The Cloud Verse
Ultimate guide to Elastic Beanstalk
Updated On Mar 12, 2023
Learn concepts, features, alternatives and strategies to deploy scalable, highly available web applications on Elastic Beanstalk
AWS Elastic Beanstalk is Platform as a service (PaaS) provided by AWS for quickly deploying, managing, and scaling web applications. If you don’t know about Platform as a Service, you go through this cloud computing post.
You just need to provide the source code and elastic beanstalk automatically handles the details of capacity provisioning, load balancing, scaling, and application health monitoring.
In this guide, we'll go through some important Concepts, Features of Elastic Beanstalk so that you can use them for your next project.
Concepts of Elastic Beanstalk
Applications
An elastic beanstalk application can contain one or more environments.
Application environments
Beanstalk environment is nothing but a collection of AWS resources that runs a version of an application. Each environment can be configured independently.
Application Version
A version is a specific release of an application. A version can include code, configuration files, and dependencies.
AWS Elastic beanstalk features
Monitoring
With application health monitoring, beanstalk checks whether the target instance is healthy. In a load-balanced environment, beanstalk leverages load-balancing health checks which continuously send requests to the health check URL. If it finds an unhealthy instance, it stops sending traffic to it.
You can use the beanstalk console for monitoring the environment's health, but the detailed monitoring is done from Cloudwatch.
Application Updates
Immutable Deployments: Every deployment in the beanstalk environment is immutable which ensures that the environment is updated safely. This can be used to roll back the application to the previous version if required.
Managed platform updates: AWS periodically releases the latest updates for the platforms. You can configure beanstalk to automatically apply the new platform version when it is available along with a notification in case the update fails.
Supported Platforms
AWS Elastic Beanstalk supports deploying applications written in many popular languages and frameworks.

Work instruction:
Decide whether each statement agrees with the Elastic Beanstalk guide above, answering yes or no and quoting the words that settle it: (a) an application is limited to a single environment; (b) a version can include configuration files; (c) detailed monitoring is done from the beanstalk console.

Information supplied:
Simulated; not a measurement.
{"formula": "Hf2Co21B6", "space_group": "Fm-3m", "property": "relaxed structure and formation energy", "method": {"name": "r²SCAN", "program": "dft", "known_error": "On magnetic metals in our tests, it missed measured formation enthalpies by 0.08 eV per atom and volumes by 2% on average. Its competing phases and elements may have used one too. Put on one zero, their energies agreed within 0.13 meV per atom in nine of ten, but about one magnetic run in fifty ended in another state."}, "notes": ["A learned potential took the relaxation's first steps, and DFT finished it. No distortion of lower symmetry was looked for, except any that an order of spins or orbitals brings, so the crystal may be unstable against one.", "The values with spin–orbit coupling rest on a further run, with no atom moved and the spins started along c. All the others leave it out.", "The hull is built from a list of measured and predicted phases of these elements, in the same method. Most of those were relaxed by a learned potential and then loosely by DFT, which in a few left the potential's cell as it was.", "In our tests the cohesive energies of 22 transition metals missed by 0.4 eV per atom on average, and a compound carries its elements' errors in proportion.", "The states at the Fermi level are averaged over about 0.1 eV.", "A label such as Co1 counts that element's sites, in the structure's order.", "The formation energy is relative to hcp Hf, ferromagnetic fcc Co (lower in r²SCAN than its usual form) and α-rhombohedral B.", "Our list of phases has no other structure of this formula, so none was compared.", "r²SCAN puts the magnetic metals Cr, Fe and Co too low in energy beside many of their compounds, so one that has been made can seem unstable, most of all where that element is among its competing phases. In our tests, the formation energies of CoSb, Co₂P, Zr₂Co, HfCo₂, FeGe, FeSi and Cr₃Si lay about 0.1 to 0.2 eV per atom above measured ones, but those of Pt's alloys with Cr or Fe (CrPt₃, FePt, FePt₃ and Fe₃Pt) lay about as far below.", "r²SCAN can give a metal moments that are too large, or that the real one lacks, and can choose the wrong order."], "values": {"formation_energy_eV_per_atom": -0.217, "energy_above_hull_meV_per_atom": 44, "cohesive_energy_eV_per_atom": 5.36, "band_gap_eV": 0.0, "states_at_fermi_level_per_eV_per_atom": 0.95, "unenhanced_sommerfeld_coefficient_mJ_per_K2_per_mol_of_atoms": 2.23, "density_g_per_cm3": 9.45, "volume_Å3_per_atom": 10.05, "magnetic_order": "ferromagnetic", "kind_of_order_is_decided_in_this_method": true, "net_moment_μB_per_formula_unit": 27.54, "formation_energy_with_spin_orbit_eV_per_atom": -0.219, "band_gap_with_spin_orbit_eV": 0.0, "states_at_fermi_level_with_spin_orbit_per_eV_per_atom": 0.93, "dimensions_of_bonding": 3, "is_polar": false, "nearest_neighbours_Å": {"Co–B": 2.08, "Co–Co": 2.33, "Hf–Co": 2.49}, "neighbours": {"Hf": "16 Co (4 at 2.49 and 12 at 2.88 Å)", "Co1": "12 Co at 2.56 Å and 6 B at 2.85 Å", "Co2": "3 B at 2.09 Å, 9 Co (3 at 2.39 and 6 at 2.63 Å) and 1 Hf at 2.49 Å", "Co3": "2 B at 2.08 Å (150° apart), 10 Co (1 at 2.33, 5 at 2.56 and 4 at 2.63 Å) and 2 Hf at 2.88 Å", "B": "9 Co (4 at 2.08, 4 at 2.09 and 1 at 2.85 Å) [BCo₈ square antiprism]"}, "lowest_mixture_of_other_formulas": [{"formula": "Co", "share_of_atoms": 0.655}, {"formula": "HfB2", "space_group": "P6/mmm", "share_of_atoms": 0.207, "formation_energy_eV_per_atom": -1.07, "structure_is_from": "the Materials Project"}, {"formula": "CoB", "space_group": "Pnma", "share_of_atoms": 0.138, "formation_energy_eV_per_atom": -0.287, "structure_is_from": "the Materials Project"}], "energy_above_that_mixture_meV_per_atom": 44}, "structure": {"cell": {"a": 10.525}, "sites": [["Hf", "8c", 0.25, 0.25, 0.25], ["Co", "4a", 0, 0, 0], ["Co", "32f", 0.3863, 0.3863, 0.3863], ["Co", "48h", 0, 0.1718, 0.1718], ["B", "24e", 0.2704, 0, 0]], "relaxed_in": "r²SCAN", "before_relaxation": {"source": "a calculated one from the Materials Project", "space_group": "Fm-3m", "cell": {"a": 10.562}, "sites": [["Hf", "8c", 0.25, 0.25, 0.25], ["Co", "4a", 0, 0, 0], ["Co", "32f", 0.3853, 0.3853, 0.3853], ["Co", "48h", 0, 0.1687, 0.1687], ["B", "24e", 0.2748, 0, 0]]}}, "notes_on_the_results": {"notes": ["The relaxed crystal is itself among the listed phases, one from the Materials Project, and the Materials Project or the COD lists a sample in its space group."]}, "run_times": {"relaxation_and_ground_state": ["The learned potential PET-OMat, first guess at the structure, which DFT may not use (29 atoms): 8 s on 4 vCPUs (AMD EPYC).", "r²SCAN single point, 8 runs: from 17 s (29 atoms, 6×6×6 k-mesh, light settings) to 4.2 min (58 atoms, 108 k-points, spin-polarised, light settings) on 4 vCPUs, summing to 10 min.", "r²SCAN single point (29 atoms, 7×7×7 k-mesh, spin-polarised): 72 s on 16 vCPUs (AMD EPYC).", "r²SCAN relaxation, 2 runs (29 atoms, 5×5×5 k-mesh, spin-polarised): 1.9 min (7 steps) and 2.5 min (6 steps) on 4 vCPUs (Intel Xeon).", "r²SCAN relaxation (29 atoms, 7×7×7 k-mesh, spin-polarised, 7 steps): 37 s on 16 vCPUs (AMD EPYC).", "r²SCAN single point, with its SCF unconverged, 6 runs (29 atoms, 6×6×6 k-mesh, spin-polarised, light settings): 4.6 to 81 min each on 4 vCPUs, summing to 2.5 h.", "r²SCAN single point (29 atoms, 6×6×6 k-mesh, spin-polarised, light settings): 8.6 min on 16 vCPUs (Intel Xeon).", "r²SCAN single point, 3 runs (29 atoms, 6×6×6 k-mesh, spin-polarised, light settings): 3.5 to 10 min each on 32 vCPUs (AMD EPYC), summing to 18 min.", "r²SCAN single point, 2 runs (29 atoms, 6×6×6 k-mesh, spin-polarised, light settings): 98 to 99 s each on one H100 GPU.", "r²SCAN single point with band energies (29 atoms, 7×7×7 k-mesh, bands at 47 k-points, spin-polarised): 5.8 min on 4 vCPUs (AMD EPYC 7R13).", "r²SCAN single point with density of states (29 atoms, 4×4×4 k-mesh, 8×8×8 k-mesh for the density of states, spin-polarised): 1.8 min on 4 vCPUs (Intel Xeon 6975P-C).", "r²SCAN+SOC single point with density of states (29 atoms, 4×4×4 k-mesh, 8×8×8 k-mesh for the density of states): 22 min on 32 vCPUs (AMD EPYC).", "Together these used 36 vCPU-hours and 3.3 min of an H100."]}}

Completed exercise:
(a) No: "An elastic beanstalk application can contain one or more environments."
(b) Yes: "A version can include code, configuration files, and dependencies."
(c) No: "the detailed monitoring is done from Cloudwatch."